Twelve perecent of all U.S. homeowners are behind in their mortgage payments are in forclosure, including a stunning 48 percent of those with subprime adjustable-rate mortgages, new data showed Thursday.

The reckless lending practices in states like Florida, California and Nevada that were the epicenter of the housing crisis are no longer driving up the nation's delinquency rate. Instead, the foreclosure crisis now is being fueled by a spike in defaults in states like Louisiana, New York, Georgia and Texas, where the economies are rapidly deteriorating and thousands are losing their jobs.

A record 5.4 million American homeowners with a mortgage of any kind, or nearly 12 percent, were at least one month late or in foreclosure at the end of last year, the Mortgage Bankers Association reported. That's up from 10 percent at the end of the third quarter, and up from 8 percent at the end of 2007.

Prime and subprime fixed-rate loans saw sharp increases in the fourth quarter, a sign that the problem is now the economy.

"We're seeing increases in fixed-rate categories and that's where the problems are coming from," said Jay Brinkmann, the group's chief economist. "The foreclosure picture is more clearly driven by the jobs market."

That trend highlights one of the biggest challenges confronting the Obama administration's mortgage relief plan launched this week. While the $75 billion plan could help change the loan terms or refinance up to 9 million homeowners, unemployed borrowers will have a hard time qualifying.

On Thursday, the Labor Department said new unemployment claims last week totaled 639,000, lower than expected, but still at elevated levels. Factory orders also slipped for the sixth month in a row in January, the Commerce Department reported.

"There can be no doubt that employers continue to shed labor at a frightening pace, with no end in sight," Ian Shepherdson, chief U.S. economist at High Frequency Economics, wrote in a client note Wednesday.

The key is what kind of workers are losing their jobs, Brinkmann said. Unemployment for people with college degrees, some college education or technical training - those most likely to own homes and have prime fixed-rate loans - has nearly doubled over the past six months.

In New York, for example, where the financial industry is handing out pink slips like ticker tape, homeowners who once had good credit are defaulting at an increasing clip.

The only bright spot in the report is the devastation wrought by subprime ARMs appears to be waning. Their 30-day delinquency rate continues to fall and is at the lowest point since the first quarter of 2007.

That offers little reassurance to Florida, where 60 percent of homeowners who have a subprime ARM are at least one payment behind and one in five of all mortgage holders aren't current.
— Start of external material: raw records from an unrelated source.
RbSr2GdSn12O16 (P1) / r2SCAN meta-GGA / bulk modulus: 33 GPa
Lu3Y4Pd4(1 0 7) (I4/mmm, no. 139) / r2SCAN meta-GGA / surface energy: 1.24 J/m2
Zn2SiO4-V (Imma) / a hybrid's calculation of manganese's light (HSE06 ΔSCF on r²SCAN+U's structure, scaled to measurement) / energy of Mn²⁺'s emission: 1.71 eV
Cu5In2Al3O10 (C2/m, no. 12) / HSE06 hybrid DFT / theoretical least direct gap: 2.69 eV / theoretical band gap with spin-orbit coupling: 2.66 eV
Mg9Sb2Te6(1 1 2) (P-42m, no. 111) / r²SCAN+rVV10 / surface energy: 0.48 J/m2
Rb2CuZn2Ga2AlS8 (Cc, no. 9) / r2SCAN meta-GGA / density: 3.60 g/cm³ / energy above competing phases: 1 meV/atom / cohesive energy: 3.69 eV/atom
V2Hg2C (P-3m1, no. 164) / r2SCAN meta-GGA / magnetic moment: 0.00 μB/atom
Zr2Sn3Te2 (Cmcm) / r²SCAN+rVV10 / magnetic moment: 0.00 μB/atom
ottemannite Sn2S3 (Pnma) / r²SCAN+rVV10 / formation energy: -0.52 eV/atom [experiment: formation enthalpy = -254.5 kJ/mol (powder, 298 K, Knudsen effusion mass loss)]
VRe2 (I4/mmm, no. 139) / r2SCAN meta-GGA / magnetic moment: 0.00 μB/atom
NbFe2 (Fd-3m), (211) surface / r2SCAN meta-GGA / work function: 4.12 eV
BeCoRhO4 (P4122) / r2SCAN meta-GGA / bulk modulus: 230 GPa
Zr7NbNi8BAs7 (Pm, no. 6) / DFT (PBEsol) / magnetic moment: 0.00 μB/atom
Cu4Si4As4SeS3 (Pm), interstitial H / r²SCAN, against HSE06's band edges / defect's donor level, below the conduction-band bottom: 0.79 eV / defect's acceptor level, above the valence-band top: 0.41 eV / defect's deepest level, from the nearer band edge: 0.41 eV / formation energy of interstitial H⁺ at the valence-band top: 1.39 eV
Sc6Ge7Br (Pmmn, no. 59) / r²SCAN+rVV10 / volume: 19.9 Å³/atom
W2SiSe6 (Aem2, no. 39), H_i center / r²SCAN+rVV10, against HSE06's band edges / defect's donor level, below the conduction-band bottom: 0.95 eV / defect's acceptor level, above the valence-band top: 1.06 eV / defect's deepest level, from the nearer band edge: 0.95 eV / formation energy of interstitial H⁺ at the valence-band top: 0.66 eV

On Wednesday, Mr. Obama's team announced details of his plan, which features cash incentives for mortgage holders - known as loan servicers - who cut deals with borrowers for new, more affordable terms.

The legislation has been the subject of an intense lobbying campaign by the financial services industry, which has worked hard to kill it. It has exposed rifts among liberal Democrats who regard it as the only real way to help debt-strapped homeowners avoid foreclosures and moderates who want to give voluntary efforts a chance to work before resorting to the courts.
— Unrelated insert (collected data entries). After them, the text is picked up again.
SrMg5S6 (space group C2/m, #12) by PET-OMAD-S (machine-learned potential) → formation enthalpy -1.57 eV atom⁻¹
Pd8In (space group I4/mmm) by SevenNet-0 (machine-learned potential) → B_0 158 GPa
Sr4ZnCdO6 (space group C2/m, #12) by MACE-MPA-0 (machine-learned potential) (remark: doubtful: the cell and its end members may not have kept one structure) → formation energy referenced to the Immm phases of Sr2ZnO3 and Sr2CdO3 -1.262 meV/atom
Ba2HgAsSb (space group P-1, #2) by r²SCAN → calculated max. energy gap near E_F 0.473 eV, calculated occupied-unoccupied gap 0.473 eV
Cd8Se5Te3 (space group P3m1), neutral Te vacancy (site 1 of 3), 48-atom cell by HSE06 → calculated max. energy gap near E_F 0.884 eV, calculated occupied-unoccupied gap 0.884 eV
1T-PtSe2, point defect Lu_Pt, on 1 of 9 sublattice sites by OFR2 → mean density of states in a window of roughly ±0.4 eV centred on E_F 0.235 states/eV per atom
Sc3CuZn3Si2 (space group P-62m, #189), (10-10) face, d_slab = 11.1 Å by PBEsol → surface energy 1.83 J m-2
BaN6 (space group P2_1/m, #11), point defect Ge_N (site 5 of 6), on 1 of 48 sublattice sites by PBEsol → energy of substitution 4.23 eV
InGa4Bi, (11-20) surface slab, ~7 Å thick, outermost Ga replaced by Ge by r²SCAN (remark: doubtful) → vacuum work function 4.06 eV
Ta2W (space group Cmcm, #63), (110) face, d_slab = 9.4 Å by HISS → calculated E_gap 0.00 eV
Mg3V2O8 (space group Cmce, #64), point defect Sb_Mg (site 2 of 2), on 1 of 6 sublattice sites by r²SCAN → energy of substitution 6.23 eV
Mg2Cd4Hg2AsTe7 (space group P1, #1), small pair separation by r²SCAN → pair interaction energy (negative = attractive) -0.042 eV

The same divisions are at work in the Senate, which is expected to consider its own version of the legislation in the coming weeks.
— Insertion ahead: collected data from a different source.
DFT results

SiO₃ in C2/c, no. 15 by r2SCAN meta-GGA -> bulk elastic modulus 51 GPa
MoLu₆O₁₂ in R3̄, no. 148, temperature: 300 by Boltzmann equation in PET-MAD, on a structure that the potential relaxed and DFT didn't -> coherence (tunnelling) conductivity normalised to total κL at 300 K (BTE, MLIP force constants) 18.00 %, relative contribution of four-phonon processes to the scattering of heat-carrying modes at 300 K, from the Boltzmann transport equation with a machine-learned potential 14.0 %, phonon MFP at 50% of cumulative κL at 300 K from the Boltzmann transport equation with an MLIP 17.1 nm, lattice thermal conductivity along the a axis at 300 K from the Boltzmann transport equation with a machine learning interatomic potential 2.32 W m-1 K-1, bb component of the lattice thermal conductivity tensor at 300 K (BTE with MLIP force constants) 2.32 W m-1 K-1, phonon thermal conductivity along the c axis at 300 K from the BTE with an ML potential 3.94 W m-1 K-1
OF₆C in Cmc2₁, no. 36 by HSE06+D3 -> volume per atom 16.2 Å^3/atom
BeMg₄Si₁₀O₂₅ in P2/c, no. 13 by r²SCAN, of the electrons alone, at long wavelengths -> index of refraction (n) 1.495, birefringence 0.029
WTi₄N₅ in I4/m, no. 87 by r2SCAN meta-GGA -> magnetic moment 0.00 μB/atom
Ti₂In₃ScSe₁₀ in C2/m, no. 12 by HSE06 hybrid DFT -> calculated bandgap energy 1.20 eV
SnHfS₃ in P2₁/c, no. 14 by r2SCAN meta-GGA -> magnetic moment 0.00 μB/atom
Zr₂YB₆ in P6/mmm, no. 191, (101̄3) slab by r2SCAN meta-GGA -> WF 3.64 eV
dicalcium nitride in R3̄m, no. 166 by r2SCAN meta-GGA -> mass density 2.18 g/cm³, decomposition energy (negative if stable) -77 meV/atom, D(EF) 0.27 per eV per atom
Ni₁₂B₃P in Pm, no. 6, (101̄) slab, no spin by DFT (PBEsol) -> surface energy γ 2.46 J/m2
Sc₂LaBaTlSe₂S₄ in Cc, no. 9 by HSE06 hybrid DFT -> calculated bandgap energy 2.36 eV
chalcopyrite lithium indium telluride by r²SCAN+rVV10 -> mass density 4.79 g/cm³, decomposition energy (negative if stable) -31 meV/atom, atomisation energy per atom 3.07 eV/atom [measured: density 4.87 g/cm³ (tetragonal)]
Al₂NiLa in Cmmm, no. 65 by DFT (PBEsol) -> mass density 5.26 g/cm³, decomposition energy (negative if stable) 62 meV/atom, D(EF) 0.80 per eV per atom
Cu₁₀Si₃ in P4̄3m, no. 215 by r2SCAN meta-GGA -> mean imaginary relative permittivity ε″ due to interband transitions in the 800–2500 nm range 67.2, ⟨σ_abs⟩/V over the 700–1350 nm band for a small sphere in H₂O 2.8 μm² per μm³, ⟨σ_abs⟩/V over the 400–700 nm band for a small sphere in H₂O 14.5 μm² per μm³
Hf₃Ag₄S₈ in P2₁3, no. 198 by r2SCAN meta-GGA -> shear elastic modulus 20 GPa, Young's modulus of elasticity 55 GPa
WIr₂TiRb₂O₁₂ in Cm, no. 8 by r2SCAN meta-GGA -> mass density 6.15 g/cm³, decomposition energy (negative if stable) 43 meV/atom, atomisation energy per atom 5.22 eV/atom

The industry already won several concessions from Democrats in the House, who agreed to limit the measure to existing loans, to homeowners who sought a loan modification from their lenders before filing for bankruptcy, and to people who can no longer afford to pay their mortgages.

Democrats were forced to put off action on the measure when moderates voiced concerns last week that the bill was still overly broad. They wrote a compromise that requires bankruptcy judges to consider whether banks offered homeowners reasonable loan restructuring deals before they weigh in with their own rewrites.

Borrowers also would have a responsibility to prove that they tried to modify their mortgages with their lenders before seeking help in bankruptcy court.